(Work instructions)
A - List every source that the leadership manual cites, giving the year of each.
B - According to the leadership manual, on what will its first topic focus?
C - In one or two sentences, explain why the leadership manual uses many concepts of spirituality as guidance even though it is not an exploration of spiritual leadership.

(Source text)
..........
Discusses of Leadership Manual


Leadership is an important organizational concept which is present in virtually every aspect of human society, ranging from the Church to one’s place of work. There are multiple perspectives on leadership, but most emphasize two primary elements – uniting people towards a common goal and bearing responsibility for those who follow one’s leadership. In the Bible, it says “…from everyone who has been given much shall much be required; and from the one who has been entrusted with much, much more will be asked” (New International Version Bible, 2011, Luke 12:48).

Leaders are given much power and tasked with overseeing important decisions, resources, and wellbeing of the subordinates, in exchange also gaining many benefits in the process. However, the responsibility falls on the shoulders of a leader if something goes wrong. This guide will aim to present and construct a full portrait of a true leader. Although this is not an exploration of spiritual leadership, many of the concepts of spirituality will be used as guidance to present a conceptually wholesome and competent leadership manual.

Discipline and Schedule

Being a leader begins with the foundations, with the small things when getting up in the morning. So the first topic in this manual will focus on discipline and scheduling. According to Snyder (1977), one of the key functions of Christian community life is the maintenance of discipline. The discipline applies at the personal level as well. Christian faith and life are based on certain disciplines such as prayer. Blackaby and Blackaby (2001) further support this by suggesting that leaders have used spirituality to discipline their minds. By diligently studying the Scriptures as an example, they have brought discipline to other areas of life. Which is why, many renowned researchers have been Christians, as they sought to know God, they pursued His will for themselves and society.

Spiritual leaders often embrace the spiritual disciplines. These spiritual disciplines such as prayer, worship, confession, worship, and Bible study among others are key to building a relationship with God and becoming in His likeness. By becoming more effective in spiritual lives, leaders can be healthier, confident, and wise in all other contexts where their management or decision-making is needed, contributing to the overall health of the organization (Taylor, 2013).
..........
(Recorded data)
{"formula": "ZnO(0001)–Mo2B interface", "xc": "ML-r2SCAN meta-GGA", "specific interfacial energy [J/m^2]": 1.25}
{"formula": "In2AsP(001)–Cr3Si interface", "xc": "ML-r2SCAN meta-GGA", "specific interfacial energy [J/m^2]": 1.71}
{"formula": "Ga2AsP(110)–Mo5Si3 interface", "xc": "ML-r2SCAN meta-GGA", "specific interfacial energy [J/m^2]": 1.55}
{"formula": "AlGaN2(0001)–Ti2Ga interface", "xc": "ML-r2SCAN meta-GGA", "specific interfacial energy [J/m^2]": -0.62}
{"formula": "ZnO(000-1)–CaGe interface", "xc": "ML-r2SCAN meta-GGA", "specific interfacial energy [J/m^2]": -2.59}
{"formula": "ZnO(0001)–Zr2Si interface", "xc": "ML-r2SCAN meta-GGA", "specific interfacial energy [J/m^2]": -4.33}
{"formula": "O-terminated diamond(001)–Au3Cu interface", "xc": "ML-r2SCAN meta-GGA", "specific interfacial energy [J/m^2]": -0.62}
{"formula": "Si(001)–Lu interface, with B segregated at the interface", "xc": "ML-r2SCAN meta-GGA", "specific interfacial energy [J/m^2]": -1.43}
{"formula": "Si(001)–ZrW2 interface, with Ge segregated at the interface", "xc": "ML-r2SCAN meta-GGA", "specific interfacial energy [J/m^2]": 0.15}
{"formula": "β-Ga2O3(100)–ScPt interface", "xc": "ML-r2SCAN meta-GGA", "specific interfacial energy [J/m^2]": -3.23}
{"formula": "CdZnTe2(001)–WSi2 interface", "xc": "ML-r2SCAN meta-GGA", "specific interfacial energy [J/m^2]": 2.09}
{"formula": "GaN(0001)–NiZn interface", "xc": "ML-r2SCAN meta-GGA", "specific interfacial energy [J/m^2]": 1.47}
{"formula": "AlGaN2(000-1)–LuSi interface", "xc": "ML-r2SCAN meta-GGA", "specific interfacial energy [J/m^2]": 0.22}
{"formula": "InAs(110)–Ta2Co interface", "xc": "ML-r2SCAN meta-GGA", "specific interfacial energy [J/m^2]": 0.78}
{"formula": "Si(110)–YAu interface, with In segregated at the interface", "xc": "ML-r2SCAN meta-GGA", "specific interfacial energy [J/m^2]": 0.39}
{"formula": "InAlAs2(110)–Er interface", "xc": "ML-r2SCAN meta-GGA", "specific interfacial energy [J/m^2]": -2.94}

1. orthorhombic AlSr3P3 [Cmce, #64]: ML-r2SCAN and r2SCAN+rVV10 low-frequency dielectric constant 15.2
2. C6H16Cl2N2O3 [P21]: ML-r2SCANh low-frequency dielectric constant 4.34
Properties predicted by machine learning for possibly hypothetical materials (not first-principles results).

ML-r2SCAN+rVV10 run on F-43m CdSe(100) on P63/mmc BaAgP(0001), fit 2 finished: interface dipole = 2.86 eV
Estimates, from a fitted model

Each compound, then its ML-estimated volume per atom [Å³]
NdSr3Fe2Se9: 25.7
CuKP3O9: 13.47
NiFeCCl4O: 22.1
SnBr4O12: 15.64
Ca3PO5F2 (Pnma): 12.77
RbH3C6N2O6: 11.79
CsNa3Gd2Te5 (Cmcm): 35.1
Tb0.99Dy0.01: 32.2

# Output of a DFT surrogate for known or invented materials

We ran ML-r2SCAN+rVV10 on Sc (0001) in contact with rutile-type SiO₂ (110) (remark: this method failed a lab check) and found that its W_sep is 2.5 J/m².
When V (110) in contact with B-terminated Ta₂B (001) is calculated with ML-r2SCAN+rVV10 (remark: this method failed a lab check), the W_sep is 5.6 J/m².
We ran ML-r2SCAN+rVV10 on Sr (111) in contact with InTaO₄ (010) (remark: this method failed a lab check) and found that its W_sep is 2.1 J/m².
When Sr (111) in contact with C54-type TiSi₂ (010) is calculated with ML-r2SCAN+rVV10 (remark: this method failed a lab check), the W_sep is 1.8 J/m².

ML estimates (not simulated directly):

Au2 Pt1 Sn1 (Amm2)
functional: ML-DFT (r2SCAN)
ε2 at 1.25 eV excluding the intraband (Drude) term: 28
ML estimates for real and hypothetical materials

compound, space group, method, lowest plasma frequency [eV]
Hf2CuAu6, C2/m, ML-r2SCAN meta-GGA, 3.53
YCuNiC, P-4m2, ML-r2SCAN meta-GGA, 2.60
..........
(Results in order)
A -
- New International Version Bible, 2011
- Snyder, 1977
- Blackaby and Blackaby, 2001
- Taylor, 2013

B - Discipline and scheduling.

C - Many of the concepts of spirituality serve as guidance in order to present a leadership manual that is conceptually wholesome and competent.